We are smack dab in the middle of Olympics season, which means you’ve likely seen skiing, hockey, snowboarding, and ice skating talk flood your news/media platforms. Epic shot after epic shot continues to surface of our favorite athletes as they vie for the gold medal in PyeongChang, shots which capture the athletes’ talent while they move at break-neck speed in a way that’s both clean and elegant. Photographers, it seems, compete in their own sort of competition, each one attempting to capture an image that the world will see, showcasing these monumental moments of Olympic history being made.
One of these images has recently surfaced, captured by Getty Images Photographer Dean Mouhtaropoulos, featuring USA Figure Skater Adam Rippon as he twirls in a blurry whirlwind during one of his many captivating performances.

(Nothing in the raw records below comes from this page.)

Relaxed structures from a DFT study of these cases:
- BCl3 adsorbed on amorphous HfO2 with 6.7 OH per nm²
- the reaction BCl3 → BCl2* + Cl* on amorphous HfO2 with 6.7 OH per nm²
- the reaction O-H* + BCl3 → O-BCl2* + HCl on amorphous HfO2 with 6.7 OH per nm²

They can include metastable forms and reference structures, such as a clean host or a free molecule. Learned potentials proposed many of the starting structures, and made any amorphous part.

A slab (BCl2H13Hf28O63), relaxed in r2SCAN+rVV10 with the first 49 atoms held:
107
Lattice="11.0452 0 0 -0.3012 10.8186 0 0 0 30" pbc="T T F"
H 3.936 6.808 6
O 4.146 7.474 6.655
H 0.503 1.544 7.021
H 2.618 3.776 7.005
O 1.034 0.885 7.479
O 1.971 3.436 7.627
H 6.892 8.544 7.691
O 1.544 9.102 7.87
O 9.528 8.735 8.066
Hf 3.057 7.979 8.209
H 4.377 10.627 8.22
O 2.018 6.307 8.3
O 4.565 9.685 8.312
O 6.901 8.256 8.61
Hf -0.088 9.996 8.558
O 10.165 4.413 8.75
Hf 2.333 1.742 8.914
O 4.261 1.958 8.916
Hf 1.026 4.792 8.981
H 6.879 6.044 8.958
O 9.872 0.572 9.287
O 6.962 5.309 9.578
O 7.57 2.533 9.751
Hf 8.725 8.243 9.782
O 1.72 0.124 9.932
Hf 5.617 9.168 10.042
O 1.548 3.061 10.13
Hf 8.717 4.309 10.109
O 3.958 7.954 10.117
Hf 5.618 2.347 10.356
O 9.403 6.454 10.39
O 10.53 9.066 10.431
O 5.564 0.263 10.567
Hf 8.797 1.012 10.78
O 7.66 9.826 10.836
O 0.983 5.385 10.872
O 5.046 4.194 10.951
O 6.887 7.56 10.973
O 9.74 2.813 11.216
Hf 6.206 5.764 11.69
O 1.466 8.172 11.661
Hf 0.732 10.249 11.7
Hf -0.152 6.857 11.828
Hf 0.517 3.438 11.92
O 7.726 4.499 11.956
O 4.279 2.08 12.061
O 6.846 1.814 12.203
Hf 3.387 7.977 12.179
O 5.192 9.052 12.168
O 9.956 0.174 12.264
O 0.985 1.484 12.344
O 4.179 6.118 12.342
O 2.789 10.187 12.548
Hf 5.157 0.3 12.638
O 10.289 5.041 12.591
Hf 7.388 8.695 12.746
Hf 4.039 3.979 12.805
O 9.407 8.102 12.801
O 2.082 3.944 13.149
O 6.764 6.875 13.465
O 6.707 10.46 13.482
Hf 7.479 3.134 13.593
O 5.799 4.295 13.616
O 0.443 9.91 13.728
O 0.397 6.869 13.911
Hf 10.782 1.067 13.99
O -0.066 3.159 14.21
O 3.009 8.116 14.24
O 8.857 1.741 14.288
O 4.458 0.08 14.535
Hf 10.248 5.154 14.575
O 8.287 4.725 14.806
Hf 10.158 8.609 14.757
Hf 2.245 10.091 14.762
H 5.753 4.946 14.934
O 7.914 8.745 14.863
O 6.529 1.87 15.007
Hf 7.892 0.145 15.146
O 1.556 1.23 15.07
O 3.886 2.845 15.059
Hf 1.868 3.335 15.131
O 3.203 5.231 15.065
Hf 7.472 6.65 15.353
Hf 1.926 6.813 15.369
O 9.606 10.52 15.387
O 9.491 6.837 15.608
O 0.756 5.043 15.823
O 5.853 5.4 15.852
O 0.986 8.636 15.857
Hf 4.887 1.394 16.013
O 6.532 0.04 16.737
O 3.097 10.754 16.699
Hf 4.183 4.767 16.861
O 6.94 7.476 17.147
O 2.422 3.54 17.197
O 2.979 6.568 17.175
H 6.037 10.059 17.248
H 2.79 0.046 17.435
O 5.077 2.875 17.479
H 1.728 4.019 17.663
H 3.107 7.149 17.928
H 5.49 2.984 18.339
B 6.728 7.541 18.424
O 4.815 5.249 18.664
Cl 5.35 8.554 19.056
H 4.689 5.942 19.311
Cl 7.752 6.8 19.662

A slab (BCl3H14Hf28O63), relaxed in r2SCAN+rVV10 with the first 49 atoms held:
109
Lattice="11.0452 0 0 -0.3012 10.8186 0 0 0 30" pbc="T T F"
H 3.936 6.808 6
O 4.146 7.474 6.655
H 0.503 1.544 7.021
H 2.618 3.776 7.006
O 1.034 0.885 7.479
O 1.971 3.436 7.627
H 6.892 8.544 7.691
O 1.544 9.102 7.87
O 9.528 8.735 8.066
Hf 3.057 7.979 8.209
H 4.377 10.627 8.22
O 2.018 6.307 8.3
O 4.565 9.685 8.312
O 6.901 8.256 8.61
Hf -0.088 9.996 8.558
O 10.165 4.413 8.75
Hf 2.333 1.742 8.914
O 4.261 1.958 8.916
Hf 1.026 4.792 8.981
H 6.879 6.044 8.958
O 9.872 0.572 9.287
O 6.962 5.309 9.578
O 7.57 2.533 9.751
Hf 8.725 8.243 9.782
O 1.72 0.124 9.932
Hf 5.617 9.168 10.042
O 1.548 3.061 10.13
Hf 8.717 4.309 10.109
O 3.958 7.954 10.117
Hf 5.618 2.347 10.356
O 9.403 6.454 10.39
O 10.53 9.066 10.431
O 5.564 0.263 10.567
Hf 8.797 1.012 10.78
O 7.66 9.826 10.836
O 0.983 5.385 10.872
O 5.046 4.194 10.951
O 6.887 7.56 10.973
O 9.74 2.813 11.216
Hf 6.206 5.764 11.69
O 1.466 8.172 11.661
Hf 0.732 10.249 11.7
Hf -0.152 6.857 11.828
Hf 0.517 3.438 11.92
O 7.726 4.499 11.956
O 4.279 2.08 12.061
O 6.846 1.814 12.203
Hf 3.387 7.977 12.179
O 5.192 9.052 12.168
O 9.968 0.167 12.254
O 0.989 1.481 12.338
O 4.175 6.118 12.33
Hf 5.17 0.301 12.633
O 10.301 5.042 12.593
O 2.799 10.178 12.554
Hf 4.018 3.995 12.75
O 9.417 8.111 12.795
Hf 7.387 8.669 12.772
O 2.081 3.884 13.162
O 6.798 6.854 13.5
O 6.689 10.447 13.509
Hf 7.475 3.141 13.606
O 5.761 4.269 13.587
O 0.455 9.914 13.733
O 0.41 6.871 13.908
Hf 10.778 1.066 13.979
O 8.845 1.725 14.246
O -0.087 3.153 14.212
O 3.015 8.124 14.253
O 4.418 0.21 14.519
Hf 10.22 5.152 14.578
O 8.272 4.718 14.739
H 5.707 5.029 14.79
Hf 10.146 8.621 14.757
Hf 2.255 10.106 14.751
O 7.945 8.759 14.863
O 3.169 5.245 15
O 1.563 1.24 15.072
O 6.553 1.889 15.073
Hf 1.825 3.329 15.147
Hf 7.904 0.144 15.152
O 3.885 2.927 15.246
Hf 1.889 6.835 15.37
O 9.621 10.543 15.375
Hf 7.474 6.643 15.471
O 9.503 6.847 15.572
O 5.76 5.469 15.725
O 0.744 5.041 15.817
O 0.995 8.64 15.873
Hf 4.914 1.395 16.07
Hf 4.159 4.703 16.685
O 3.134 10.72 16.703
O 6.18 10.785 16.704
O 6.653 7.786 17.028
H 5.923 9.896 16.983
O 2.396 3.568 17.228
O 2.972 6.451 17.197
O 5.185 2.96 17.496
H 2.551 10.749 17.467
H 1.709 4.067 17.685
Cl 8.021 5.18 17.782
H 6.029 3.124 17.935
H 2.918 6.932 18.026
B 7.167 8.235 18.14
Cl 8.822 8.863 18.311
H 6.199 5.34 18.354
O 5.198 5.496 18.466
H 5.153 6.443 18.671
Cl 6.117 8.395 19.602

The photo, which was taken during Rippon’s Men’s Single Free Skating event, is distinctly unique, differing greatly from the traditional shots depicting athletes in action; that’s because it was shot in long exposure.
Sports photographers often opt for intense shutter speeds, the likes of 1/4000th per second, so they can capture crystal clear shots of athletes even in the midst of rapid action. This fast of a shutter speed allows for the shutter to stay open so briefly that just a microscopic bit of light is taken in the making the photo, allowing these images to capture a mere split-second of movement.
With this epic shot of Rippon, Mouhtaropoulos likely used a shutter speed of about 1/60th per second which allowed him to capture the ice skater in the midst of a remarkable twirl. Much more had to have gone into the epic shot than just a well-thought out shutter speed; Mouhtaropoulos would have had to use a tripod to keep the camera leveled, or he has an impressively steady hand. The result is a shot that captures Rippon’s grace and precision, as opposed to those 1/4000th shutter speed shots that depict the skaters as frozen and rigid.
The same method was used to capture the now recognizable image of Usain Bolt at the 2016 Olympics, so the practice isn’t necessarily revolutionary; but Moutaropoulos succeeds in immortalizing the lovable Rippon’s elegance.